Clear, unambiguous drafting will assist prevent confusion around the meaning of the terms of a contract and will reduce the risk of parties coming into disagreement over their contractual rights and obligations.
In this post, we revisit the High Court's approach to the construction of commercial agreements in Mount Bruce Mining Pty Ltd v Wright Prospecting Pty Ltd  HCA 37.
Handing down its judgment, the Court affirmed the key legal principles governing the interpretation of commercial contracts (as set out in Codelfa Construction Pty Ltd v State Rail Authority of New South Wales  HCA 24 and Electricity General Corporation v Woodside Energy Ltd  HCA 7) including, in particular, when it is necessary or appropriate to look beyond the terms of the contract.
“the parties ... intended to produce a commercial result".”
The key principles governing the interpretation and construction of commercial agreements were restated by the Court as follows:
The rights and liabilities of parties under a provision of a contract are determined objectively, by reference to its text, context (the entire text of the contract as well as any contract, document or statutory provision referred to in the text of the contract) and purpose.

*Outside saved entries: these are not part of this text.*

Calculated properties

Within PBEsol + Boltzmann transport with a constant relaxation time, MoPt2 [Immm] (r2SCAN-relaxed structure, a < b < c) (remark: the same calculation in r2SCAN missed its lab check on Hall coefficients for a constant mean free path; the lattice has imaginary phonons at 295 K in one or more functionals; so anisotropic that a polycrystal's value can lie far from the mean) is found to have an ordinary weak-field Hall coefficient at 295 K (negative if electron-like) (field along a) of 4.07 ×10⁻¹⁰ m³/C, an ordinary weak-field Hall coefficient at 295 K (negative if electron-like) (field along b) of 0.978 ×10⁻¹⁰ m³/C, an ordinary weak-field Hall coefficient at 295 K (negative if electron-like) (field along c) of 1.84 ×10⁻¹⁰ m³/C and an ordinary weak-field Hall coefficient at 295 K (negative if electron-like) (averaged over directions) of 2.30 ×10⁻¹⁰ m³/C.
cubic antiperovskite AlLa3N (DFT-r2SCAN optimised crystal structure) was studied in PBEsol + Boltzmann transport with a constant mean free path (remark: the same calculation in r2SCAN missed its lab check; without dispersion, so weakly bound layers or chains may lie too far apart), where its ordinary weak-field Hall coefficient at 295 K (negative if electron-like) equals 0.191 ×10⁻¹⁰ m³/C.
Within LAK + Boltzmann transport with a constant relaxation time, Ba3Al2Ge2 [Immm] (r2SCAN structure, axes a < b < c) (remark: the same calculation in r2SCAN missed its lab check on Hall coefficients for a constant mean free path; a component's sign depends on the scattering that is assumed; so anisotropic that a polycrystal's value can lie far from the mean) is found to have an ordinary weak-field Hall coefficient at 295 K (negative if electron-like) (field along a) of 45.8 ×10⁻¹⁰ m³/C, an ordinary weak-field Hall coefficient at 295 K (negative if electron-like) (field along b) of -9.76 ×10⁻¹⁰ m³/C, an ordinary weak-field Hall coefficient at 295 K (negative if electron-like) (field along c) of 5.09 ×10⁻¹⁰ m³/C and an ordinary weak-field Hall coefficient at 295 K (negative if electron-like) (averaged over directions) of 13.7 ×10⁻¹⁰ m³/C.
Within LAK + Boltzmann transport with a constant relaxation time, CaPbPd [P-62m] (DFT-r2SCAN optimised crystal structure) (remark: the same calculation in r2SCAN missed its lab check on Hall coefficients for a constant mean free path) is found to have an ordinary weak-field Hall coefficient at 295 K (negative if electron-like) (field along a) of 4.03 ×10⁻¹⁰ m³/C, an ordinary weak-field Hall coefficient at 295 K (negative if electron-like) (field along c) of 11.8 ×10⁻¹⁰ m³/C and an ordinary weak-field Hall coefficient at 295 K (negative if electron-like) (averaged over directions) of 6.62 ×10⁻¹⁰ m³/C.
Within HSE06 + Boltzmann transport with a constant mean free path, C15 LuRh2 [Fd-3m] (r2SCAN structure) (remark: the same calculation in r2SCAN missed its lab check) is found to have an ordinary weak-field Hall coefficient at 295 K (negative if electron-like) of 1.12 ×10⁻¹⁰ m³/C.
Cu2LiSi [Fm-3m] (DFT-r2SCAN optimised crystal structure) was studied in LAK + Boltzmann transport with a constant mean free path (remark: the same calculation in r2SCAN missed its lab check), where its ordinary weak-field Hall coefficient at 295 K (negative if electron-like) equals 1.66 ×10⁻¹⁰ m³/C.
Mn5Si3-type Si3Zr5 [P63/mcm] (DFT-r2SCAN optimised crystal structure) was studied in LAK + Boltzmann transport with a constant mean free path (remark: the same calculation in r2SCAN missed its lab check; a component's sign depends on the scattering that is assumed), where its ordinary weak-field Hall coefficient at 295 K (negative if electron-like) (field along a) equals -1.09 ×10⁻¹⁰ m³/C, its ordinary weak-field Hall coefficient at 295 K (negative if electron-like) (field along c) equals 3.69 ×10⁻¹⁰ m³/C and its ordinary weak-field Hall coefficient at 295 K (negative if electron-like) (averaged over directions) equals 0.501 ×10⁻¹⁰ m³/C.
Within LAK + Boltzmann transport with a constant relaxation time, CaIn2 [P63/mmc] (r2SCAN structure) (remark: the same calculation in r2SCAN missed its lab check on Hall coefficients for a constant mean free path; the mean Hall coefficient's sign depends on the scattering that is assumed; so anisotropic that a polycrystal's value can lie far from the mean) is found to have an ordinary weak-field Hall coefficient at 295 K (negative if electron-like) (field along a) of 52.1 ×10⁻¹⁰ m³/C, an ordinary weak-field Hall coefficient at 295 K (negative if electron-like) (field along c) of 19.1 ×10⁻¹⁰ m³/C and an ordinary weak-field Hall coefficient at 295 K (negative if electron-like) (averaged over directions) of 41.1 ×10⁻¹⁰ m³/C.
Within PBEsol + Boltzmann transport with a constant mean free path, Hf3Te2 [I4/mmm] (r2SCAN structure) (remark: the same calculation in r2SCAN missed its lab check; without dispersion, so weakly bound layers or chains may lie too far apart; so anisotropic that a polycrystal's value can lie far from the mean) is found to have an ordinary weak-field Hall coefficient at 295 K (negative if electron-like) (field along a) of 5.72 ×10⁻¹⁰ m³/C, an ordinary weak-field Hall coefficient at 295 K (negative if electron-like) (field along c) of -4.36 ×10⁻¹⁰ m³/C and an ordinary weak-field Hall coefficient at 295 K (negative if electron-like) (averaged over directions) of 2.36 ×10⁻¹⁰ m³/C.
Within r2SCAN + Boltzmann transport with a constant relaxation time, ThSi2-type BaGe2 [I41/amd] (r2SCAN structure) (remark: this method missed its lab check on Hall coefficients for a constant mean free path) is found to have an ordinary weak-field Hall coefficient at 295 K (negative if electron-like) (field along a) of 7.34 ×10⁻¹⁰ m³/C, an ordinary weak-field Hall coefficient at 295 K (negative if electron-like) (field along c) of 4.39 ×10⁻¹⁰ m³/C and an ordinary weak-field Hall coefficient at 295 K (negative if electron-like) (averaged over directions) of 6.36 ×10⁻¹⁰ m³/C.
Within HSE06 + Boltzmann transport with a constant relaxation time, AsGa2Rh5 [Pbam] (relaxed using the r2SCAN functional, c the shortest axis and b the longest) (remark: the same calculation in r2SCAN missed its lab check on Hall coefficients for a constant mean free path) is found to have an ordinary weak-field Hall coefficient at 295 K (negative if electron-like) (field along a) of 3.48 ×10⁻¹⁰ m³/C, an ordinary weak-field Hall coefficient at 295 K (negative if electron-like) (field along b) of 2.96 ×10⁻¹⁰ m³/C, an ordinary weak-field Hall coefficient at 295 K (negative if electron-like) (field along c) of 2.52 ×10⁻¹⁰ m³/C and an ordinary weak-field Hall coefficient at 295 K (negative if electron-like) (averaged over directions) of 2.99 ×10⁻¹⁰ m³/C.
LuAuGe [P63mc] (r2SCAN structure) was studied in r2SCAN with spin–orbit coupling + Boltzmann transport with a constant mean free path (remark: the same calculation in r2SCAN missed its lab check; the mean Hall coefficient's sign depends on the scattering that is assumed), where its ordinary weak-field Hall coefficient at 295 K (negative if electron-like) (field along a) equals -106 ×10⁻¹⁰ m³/C, its ordinary weak-field Hall coefficient at 295 K (negative if electron-like) (field along c) equals -11.3 ×10⁻¹⁰ m³/C and its ordinary weak-field Hall coefficient at 295 K (negative if electron-like) (averaged over directions) equals -74.4 ×10⁻¹⁰ m³/C.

In determining the meaning of the terms of a commercial contract, it is necessary to ask what a reasonable businessperson would have understood those terms to mean. That enquiry will require consideration of the language used by the parties in the contract, the circumstances addressed by the contract and the commercial purpose or objects to be secured by the contract. Ordinarily, this process of construction is possible by reference to the contract alone. Indeed, if an expression in a contract is unambiguous or susceptible of only one meaning, evidence of surrounding circumstances (events, circumstances and things external to the contract) cannot be adduced to contradict its plain meaning.
If it becomes necessary to look beyond the terms of the contract then each of the events, circumstances and things external to the contract to which recourse may be had is to be objective.
What may be referred to are events, circumstances and things external to the contract which are known to the parties or which assist in identifying the purpose or object of the transaction, which may include its history, background and context and the market in which the parties were operating. What is inadmissible is evidence of the parties' statements and actions reflecting their actual intentions and expectations.
Unless a contrary intention is indicated in the contract, a court is entitled to approach the task of giving a commercial contract an interpretation on the assumption "that the parties ... intended to produce a commercial result". Put another way, a commercial contract should be construed so as to avoid it "making commercial nonsense or working commercial inconvenience".
This case did not address an important question on which intermediate courts of appeal currently are divided: whether ambiguity in a contract must be demonstrated before having recourse to external matters.
Until that question is expressly addressed by the High Court, Codelfa remains the authority for the principle that it is not necessary to establish ambiguity before having recourse to external matters.